Changes in Google Consent Mode v2: A Comprehensive Overview

2024-02-23 | Article | Insights

The landscape of digital privacy and data protection has evolved significantly with the introduction of key legislative frameworks such as the ePrivacy Directive, General Data Protection Regulation (GDPR), and the more recent Digital Markets Act (DMA). For businesses operating in the European Economic Area (EEA), compliance with these regulations is critical, particularly concerning the processing of personal data and the crucial role of end-user consent.

Transition to Google CoMo V2

The Digital Markets Act, effective from March 2024, has brought several changes, especially for major players like Google, referred to as 'gatekeepers.' Notably, the responsibility for collecting user consent required for utilising core platform services now rests with these gatekeepers. As a response to these regulatory shifts and the growing emphasis on user privacy, Google has introduced Consent Mode Version 2 (CoMo V2).

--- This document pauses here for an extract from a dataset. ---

First-principles data

1. Hf1 N1 Sc1 [P-6m2, hexagonal]: r²SCAN a 3.163 Å, cell length c 10.70 Å, density 8.509 g cm⁻³, mean nearest-neighbor separation 2.364 Å
2. Cd6 Se7 Zn1 [R3m, rhombohedral]: PBEsol mean atomic volume 27.3 Å3/atom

Key Changes in Consent Mode V2

In its effort to align with the evolving legal landscape and address the heightened demand for user privacy, Google has rolled out Consent Mode V2. The primary distinction lies in the addition of two new consent states: ad_user_data and ad_personalization, representing the user's consent for Google's advertising purposes and ad personalization, respectively.

  • ad_user_data: This state indicates whether user data can be sent to Google for advertising purposes.
  • ad_personalization: This state controls the use of data for personalised ads, such as remarketing.

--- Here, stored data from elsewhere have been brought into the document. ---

First-principles data

BaCuSn$_{3}$ (space group I4mm, tetragonal), (100) face, thickness t = 7.3 Å by MACE-MPA-0 (machine-learned potential) -> surface energy 0.43 J/m²
alpha-lithium azide, (010) face, thickness t = 6.6 Å by PET-OMat-S (machine-learned potential) -> surface energy 0.13 J/m²
Sr6Rh2Ag (space group P-31m), (11-20) surface, 3.7 Å film by SevenNet-0 (machine-learned potential) -> surface energy 0.42 J/m²
Ca2AlF8 (space group C2/m), (100) surface, 4.4 Å film by hybrid DFT (HSE06) (remark: doubtful: it includes the strain energy of another functional's geometry) -> surface energy 0.56 J/m²
rutile VO2 (space group P42/mnm), (101) surface, 4.8 Å film by DFT (r2SCAN) -> surface energy 1.00 J/m²
AuInSb (space group F-43m), (110) surface, 4.7 Å film by DFT-LDA (remark: doubtful: it includes the strain energy of another functional's geometry) -> surface energy 0.58 J/m²
TiZn6 (space group R-3m), (0001) surface, 6.9 Å film by r2SCAN+rVV10 -> surface energy 1.38 J/m²
Ti$_{2}$NSb (space group P6$_{3}$/mmc, hexagonal), (11-20) face, thickness t = 8.0 Å by DFT-LDA (remark: doubtful: it includes the strain energy of another functional's geometry) -> surface energy 1.76 J/m²
CaHgBr$_{2}$ (space group R-3m, rhombohedral), (11-20) face, thickness t = 14.5 Å by PET-OMat-S (machine-learned potential) -> surface energy 0.18 J/m²
FeRhPd (space group P4/nmm), (110) surface, 3.8 Å film by PBEsol+SOC -> surface energy 2.37 J/m²
CaHf$_{4}$Zn$_{5}$ (space group P4/mmm, tetragonal), (101) face, thickness t = 13.0 Å by PET-MAD-S 1.6 (machine-learned potential) -> surface energy 1.80 J/m²
BaTlAs (space group P3m1, trigonal), (11-20) face, thickness t = 4.6 Å by r2SCAN+D4 -> surface energy 0.54 J/m²
ScMnSi (space group P4/nmm, tetragonal), (100) face, thickness t = 3.7 Å by hybrid DFT (HSE06) (remark: doubtful: it includes the strain energy of another functional's geometry) -> surface energy 1.82 J/m²
Pd$_{2}$Si (palladium silicide) (space group P4/nmm, tetragonal), (100) face, thickness t = 7.4 Å by DFT-LDA (remark: doubtful: it includes the strain energy of another functional's geometry) -> surface energy 1.75 J/m²
pyrite-type GeN$_{2}$ (space group Pa-3, cubic), (110) face, thickness t = 6.6 Å by TPSS (remark: doubtful: it includes the strain energy of another functional's geometry) -> surface energy 2.31 J/m²
VNi$_{2}$Al (space group P4/mmm, tetragonal), (110) face, thickness t = 9.3 Å by PET-OMat-S (machine-learned potential) -> surface energy 2.14 J/m²
Mn3FeNi2 (space group P4/mmm), (110) surface, 8.1 Å film by PET-OMat-S (machine-learned potential) -> surface energy 1.96 J/m²
Cu$_{2}$AlBSe$_{4}$ (space group I-4, tetragonal), (100) face, thickness t = 5.4 Å by DFT (r2SCAN) (remark: doubtful: the cells may differ in a second way, such as a distortion that only some of them made, so their differences needn't come from the stated change) -> surface energy 0.72 J/m²
La$_{3}$Zn$_{2}$Al (space group P4/mmm, tetragonal), (110) face, thickness t = 5.2 Å by PET-OMat-S (machine-learned potential) -> surface energy 0.69 J/m²
HfFeGe (space group I4/mmm), (100) surface, 5.6 Å film by DFT (r2SCAN) (remark: doubtful: it includes the strain energy of another functional's geometry) -> surface energy 2.37 J/m²
YPd2Ga (space group Pnma), (001) surface, 8.3 Å film by HISS (remark: doubtful: it includes the strain energy of another functional's geometry) -> surface energy 1.42 J/m²
RbCaBrI$_{2}$ (space group P2$_{1}$/m, monoclinic), (010) face, thickness t = 9.2 Å by DFT (PBEsol) -> surface energy 0.17 J/m²
Y3PdCu2 (space group P4/mmm), (110) surface, 7.3 Å film by r2SCAN+rVV10 -> surface energy 1.34 J/m²
NbW$_{2}$Mo$_{3}$ (space group Cmmm, orthorhombic), (010) face, thickness t = 19.0 Å by DFT (r2SCAN) -> surface energy 4.18 J/m²
K$_{2}$CdSnS$_{4}$ (space group I-42m, tetragonal), (001) face, thickness t = 16.8 Å by DFT (PBEsol) -> surface energy 0.81 J/m²
Hf$_{2}$CN (space group I4$_{1}$/amd, tetragonal), (001) face, thickness t = 9.1 Å by DFT (r2SCAN) -> surface energy 1.73 J/m²
MgY2Ga2 (space group P4/mbm), (100) surface, 3.7 Å film by hybrid DFT (HSE06) (remark: doubtful: it includes the strain energy of another functional's geometry) -> surface energy 1.37 J/m²
AuGaSe$_{2}$ (space group P4$_{2}$/m, tetragonal), (101) face, thickness t = 13.2 Å by r2SCAN+SOC (remark: doubtful: it includes the strain energy of another functional's geometry) -> surface energy 0.26 J/m²
TiMnSb (space group Pnma, orthorhombic), (001) face, thickness t = 11.7 Å by r2SCAN+rVV10 (remark: doubtful: the run may have ended in a false, metastable or unconverged electronic or spin state) -> surface energy 1.75 J/m²
Ag$_{2}$GeS$_{2}$Se (space group Cmc2$_{1}$, orthorhombic), (100) face, thickness t = 5.9 Å by r2SCAN+D3(BJ) -> surface energy 0.35 J/m²
W2Cr (space group I4/mmm), (001) surface, 13.7 Å film by HSEsol (remark: doubtful: it includes the strain energy of another functional's geometry) -> surface energy 4.70 J/m²
W$_{2}$CoPt (space group I4/mmm, tetragonal), (100) face, thickness t = 7.5 Å by BLYP (remark: doubtful: it includes the strain energy of another functional's geometry) -> surface energy 2.07 J/m²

In contrast to ad_storage and analytics_storage, these flags do not directly affect the functioning of tags on the website. Instead, they serve as supplementary parameters transmitted with the pings to Google services.

CoMo V2: Advanced vs Basic Mode

Consent Mode V2 has an impact on the behaviour of Google tags, affecting platforms like Google Analytics 4, Google Marketing Platform, and Google Ads. This adjustment applies to both App and Web setups.

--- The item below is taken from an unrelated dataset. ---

With TASK, we obtain for W2MoSe4Te2 (P3m1, no. 156) ((0001) plane strained biaxially by +0.75%) (remark: doubtful) a directionally averaged hole effective mass (harmonic mean) of 1.012 m₀. Calculations on Mn4CoPd15 (P4/mmm) with SOGGA (remark: doubtful: it includes the strain energy of another functional's geometry) yield a formation enthalpy of -0.13 eV atom⁻¹. Calculations on Ba2UMnS6 (Fm-3m, no. 225) (uniaxial strain ∥ [110]: +1.5%, transverse dimensions constant) with HISS yield a net magnetic moment μ of 0.50 μ_B/atom. Calculations on Mg2Zn5O7 (Imm2, no. 44) (Imm2-ordered, unlike-pair fraction 43%) with PBEsol yield a calculated bandgap energy of 1.12 eV. With SevenNet-0+D3(BJ) (machine-learned potential), we obtain for NOF (P212121, no. 19) (remark: doubtful: it relaxed to a cell whose proportions differ from the given one's by over 8%) a bulk modulus K of 16 GPa. With WC, we obtain for Al2Se3 (I41md, no. 109) a me* of 0.30 m₀. Calculations on AgAlS2O8 (C2/m, no. 12) with HSE06 yield a calculated bandgap energy of 5.59 eV. With PBEsol+DMFT, we obtain for Co2MnNi6 (C2/m, no. 12) a maximum long-time d-shell magnetic moment in the paramagnetic phase of 3.358 μB and a maximum short-time (τ = 0) d-shell moment of 3.564 μB. Calculations on ZrPtSi (Pnma, no. 62) (uniaxially strained by +3.6% along [100]) with optPBE-vdW yield an energy difference ΔE with respect to the unstrained lattice of 12.22 meV/atom and a uniaxial stress σ (positive in tension) of 6.321 GPa. With PBEsol, we obtain for InGa6P7 (I-4m2, no. 119) a directionally averaged hole effective mass (harmonic mean) of 0.214 m₀. Calculations on Fe4Co4SiGe3 (Cm, no. 8) with r²SCAN (remark: doubtful: this method may have relaxed the cell to another structure than the given one) yield a largest single-site spin moment (m_max) of 2.896 μB. With LDA, we obtain for Co7Pb (I4/mmm) a density of states within about 0.2 eV of the Fermi energy of 1.370 states/eV per atom, a near-EF spin polarization of -67.85 % and a largest single-site spin moment (m_max) of 1.522 μB. Calculations on Ni2In (Cmcm, no. 63) (uniaxial strain ∥ [100]: +3%, transverse dimensions constant) with r²SCAN yield a mean distance to the closest neighbouring atom of 2.580 angstrom, a smallest first-neighbour distance of nickel of 2.577 angstrom and a d_max from Ni to its first coordination shell of 2.888 angstrom. With r²SCAN, we obtain for HfNb2Mo (Immm) an average volume per atom of 18.2 Å³/atom. Calculations on CHCl3 (P63) (at 3 GPa) with HSE06+D3 yield an average volume per atom of 17.5 Å³/atom. With r²SCAN, we obtain for Hf2CoAl3 (Cmmm, no. 65) a density of states within about 0.2 eV of the Fermi energy of 0.735 states/eV per atom. With PET-OMAD-S (machine-learned potential), we obtain for Mg4IrPtAl2 (P-6m2) (at 4 GPa) an average volume per atom of 16.7 Å³/atom. With HISS, we obtain for Ti6AuIn (Pm-3, no. 200) (pressurized to 1.5 GPa) an average volume per atom of 16.8 Å³/atom. Calculations on InTe2 (P-3m1, no. 164) with LDA yield a density of states within about 0.2 eV of the Fermi energy of 0.527 states/eV per atom and a mean Fermi speed of 8.275 10⁵ m/s. Calculations on As2SSe2 (R-3m, no. 166) (uniaxially strained by -1.2% along [11-20]) with rev-vdW-DF2 yield an average volume per atom of 22.1 Å³/atom. Calculations on KB2BiO6 (R-3) with PBEsol yield a bulk modulus K of 52 GPa. With HSE06, we obtain for AgCu2GaTe4 (Amm2) a density of states within about 0.4 eV of the Fermi energy of 0.365 states/eV per atom. With PBEsol, we obtain for Cs2NbI6 (Fm-3m, no. 225) (under biaxial strain of +2.4% in the (110) plane, other dimensions fixed) an energy difference ΔE with respect to the unstrained lattice of 3.726 meV/atom and a direction-averaged in-plane stress σip (positive for tension) of 0.559 GPa. Calculations on B20 CrGe (P213, no. 198) (uniaxially strained by +0.75% along [111]) with PBEsol yield a net magnetic moment μ of 0.37 μ_B/atom. With HISS+SOC, we obtain for Hf2WAl2Ga (C2/m, no. 12) (strained +4.5% in shear between [001] and [010]) a calculated bandgap energy of 0.00 eV. Calculations on Ga2ZnN (Cmcm, no. 63) with BEEF-vdW yield a calculated bandgap energy of 0.00 eV. Calculations on Pu2Rh2In (P4/mbm, no. 127) with PBEsol yield an average volume per atom of 20.2 Å³/atom. Calculations on Sn2SeTe (Cm, no. 8) (uniaxially strained by +1% along [100]) with HSE06 yield a calculated bandgap energy of 0.63 eV. Calculations on Cu2Ge (P4/nmm, no. 129) with RPA@r²SCAN yield an E − E(Fm-3m) of -96.57 meV/atom. Calculations on LaPt (P63/mmc, no. 194) with PBEsol yield an average volume per atom of 25.6 Å³/atom. Calculations on HgCd4Se2Te3 (R3m) with r²SCAN yield a directionally averaged hole effective mass (harmonic mean) of 0.142 m₀. With optPBE-vdW, we obtain for Hf4MnFe3 (P4/mmm, no. 123) (pressurized to 8 GPa) a density of states within about 0.2 eV of the Fermi energy of 0.562 states/eV per atom and a largest single-site spin moment (m_max) of 0.001 μB.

The new version of Consent Mode introduced two concepts:

  • Advanced CoMo: Consent Mode allowing anonymous pings being sent when users deny consent.
  • Basic CoMo: Consent Mode allowing data collection only if consent is granted. Until it is granted any data collection is prevented.

New Hit Parameters: gcs & gcd

In addition to the existing "Google Consent Status" (gcs) parameter, which can have values like G100, G110, G101, or G111, you can also use the parameter: "Google Consent Default" (gcd).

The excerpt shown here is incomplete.